Naturally, we all look for someone or some system to blame for a large slice of the population that does not measure up.

As someone who passed through elementary, middle and high school in the 1940s and 50s, I continually hear from others of my generation who praise a merciful God for the education they received when they compare it with their grandchildren’s lack of the most basic skills, reading, writing and arithmetic.

I read The Wall Street Journal every day because it is quite likely the only newspaper left in America that is not written and edited by chimpanzees.

In the March 15 edition, in the Greater New York section, there was an article, “Student’s English Misses the Mark” by Barbara Martinez. “More than a third of New York City students who entered first grade in 2003 identified as English language learners couldn’t pass an English-language proficiency test last year when they were in the seventh grade, according to Department of Education data.”

Let me share a family story. My father was born in 1901 to two Italian immigrants, both of whom knew they could not speak English well enough to teach it to their son. They also knew he would learn it when he went to school. Once there, the teacher sat him beside a bilingual student and, rather swiftly, my father acquired fluency without any special tutoring or multi-million dollar program. In time, he would put himself through college, working during the day and attending NYU at night. He would become the youngest Italian-American to pass the CPA exam in New Jersey.

“Of New York City’s 1.1 million school children, 153,338 or 14% are classified as English language learners. The Department of Education spent more than $250 million on extra instruction for them in 2009. About 20% of students have come to the U.S. in the past two years, but nearly 70% who have received six years or more of services were born here.”

Are these children all stupid? Are they all retards? No! What’s stupid is the educational system that cannot do for them what my father was able to do without any help other than another student his own age!

I have been thinking about education in America while reading a book that is both entertaining because of its felicitous writing and depressing because of what the author imparts. “In the Basement of the Ivory Tower: Confessions of an Accident Academic” by Professor X ($25.95, Viking) is a look into the bowels of probably every community college in America and probably quite a few four-year universities.

“Fully 50% of community college students drop out before their second year and only 25% manage to finish the two-year program in three years.” Let that soak in. Of those that made it through four years, 66% left with considerable debt, the top 10% owing $44,500 or more; 50% owing at least $20,000.

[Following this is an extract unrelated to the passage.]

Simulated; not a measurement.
{"formula": "La3InO6", "space_group": "Cmc2_1", "property": "electric field gradients and quadrupole couplings", "method": {"name": "r²SCAN", "program": "dft", "known_error": "In our tests on 74 crystals, 83 quadrupole couplings of various elements lay typically 10% from the measured ones, and within 25% four times in five, though small ones can be far off."}, "notes": ["The gradients are for atoms at rest. Vzz is the tensor's principal value of largest size. A coupling is the size of eQVzz/h, for the isotope's tabulated quadrupole moment Q (Stone, IAEA, INDC(NDS)-0833, 2021). A site's number counts its element's sites in the structure's order.", "Spin–orbit coupling is left out, which can move the gradients at and beside In. In our tests it moved some heavy elements' by next to nothing, and Bi's in Bi₂Se₃ by over half.", "The remaining notes are on the crystal's structure and ground state.", "The gap in r²SCAN is typically 20 to 30% too narrow, by our tests."], "caution": "Some of these results are doubtful; see the notes after them.", "structure": {"cell": {"a": 9.466, "b": 11.902, "c": 5.842}, "sites": [["La", "4a", 0, 0.1034, 0], ["La", "8b", 0.1958, 0.3934, 0.0432], ["In", "4a", 0, 0.314, 0.5678], ["O", "4a", 0, 0.2823, 0.2256], ["O", "4a", 0, 0.4681, 0.734], ["O", "8b", 0.1594, 0.0135, 0.2732], ["O", "8b", 0.1595, 0.2365, 0.7569]], "relaxed_in": "r²SCAN", "starting_structure": "a calculated one from the Alexandria database"}, "values": {"sites": {"La1": {"Vzz_1e21_V_per_m2": 3.7, "asymmetry": 0.18, "isotope": "139La", "quadrupole_coupling_size_MHz": 18.4, "highest_NQR_line_MHz": 3.93}, "La2": {"Vzz_1e21_V_per_m2": -12.4, "asymmetry": 0.81, "isotope": "139La", "quadrupole_coupling_size_MHz": 61.6, "highest_NQR_line_MHz": 12.3}, "In": {"Vzz_1e21_V_per_m2": -9.78, "asymmetry": 0.46, "Vzz_axis": "towards a neighbouring O", "isotope": "115In", "quadrupole_coupling_size_MHz": 183, "highest_NQR_line_MHz": 29.9}, "O1": {"Vzz_1e21_V_per_m2": 8.72, "asymmetry": 0.0, "isotope": "17O", "quadrupole_coupling_size_MHz": 5.4, "highest_NQR_line_MHz": 1.62}, "O2": {"Vzz_1e21_V_per_m2": 6.11, "asymmetry": 0.19, "isotope": "17O", "quadrupole_coupling_size_MHz": 3.78, "highest_NQR_line_MHz": 1.13}, "O3": {"Vzz_1e21_V_per_m2": -0.78, "asymmetry": 0.52, "isotope": "17O", "quadrupole_coupling_size_MHz": 0.486, "highest_NQR_line_MHz": 0.139}, "O4": {"Vzz_1e21_V_per_m2": 5.93, "asymmetry": 0.04, "isotope": "17O", "quadrupole_coupling_size_MHz": 3.67, "highest_NQR_line_MHz": 1.1}}}, "ground_state": {"method": "r²SCAN", "program": "dft", "energy_above_hull_meV_per_atom": 29, "magnetic_order": "none"}, "notes_on_the_results": {"notes": ["By Löwdin's projections, In's p orbital along the axis of Vzz holds 0.45 electrons, and the two across it 0.41 each on average. These counts move charge from anions to cations, so they compare only between sites with like neighbours, and to about 0.03 electron. In our tests an imbalance of under 0.2 electron followed the gradient poorly.", "Where the asymmetry is near 1, Vzz's sign and axis say little."]}, "run_times": {"this_property": ["r²SCAN single point with electric field gradients (20 atoms, 120 k-points): 36 s on 4 vCPUs (AMD EPYC).", "r²SCAN single point (20 atoms, 120 k-points): 45 s on 4 vCPUs (AMD EPYC).", "Together these used 5.4 vCPU-minutes."]}}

Too often, these schools of so-called higher education are just money-mills producing debt-ridden human sausage.

What Professor X discovered upon becoming an adjunct, a position filled by people like himself with a Master’s in English Literature who needed an additional source of income to pay the mortgage and other bills, was this: “College is difficult even for highly motivated students who know how to write papers and study for exams, My students had no such abilities. They lack rudimentary study skills; in some cases they are not even functionally literate.”

How does anyone pass through twelve years of schooling and still remain illiterate, unable to read or write English so poorly that it would allow them to perform only the most unskilled job available?

By 2004, there were nearly 17.5 million students enrolled in colleges of every description. “Everybody goes to college now, though not everybody graduates”, says Professor X. “No one is thinking about the larger implications, or even the morality, of admitting so many students to classes they cannot possibly pass.”

Why were Professor X’s students filling the seats in the classroom? A lot were there because many jobs these days require an associate degree as the ticket to employment. “We have a vague feeling that the world would run more smoothly, more efficiently, more professionally if every worker had some college under his or her belt.”

The bottom line is that America’s schools have been failing one generation after another since around the 1960s when the teacher’s union got a firm grip on local schools and on the U.S. Department of Education.

Those students were not necessarily less eager or less equipped to learn, but our schools more often resemble minimum security prisons and are burdened with so much political correctness that the joy of learning has been squeezed out of them.

The schools are making too many potentially smart people stupid.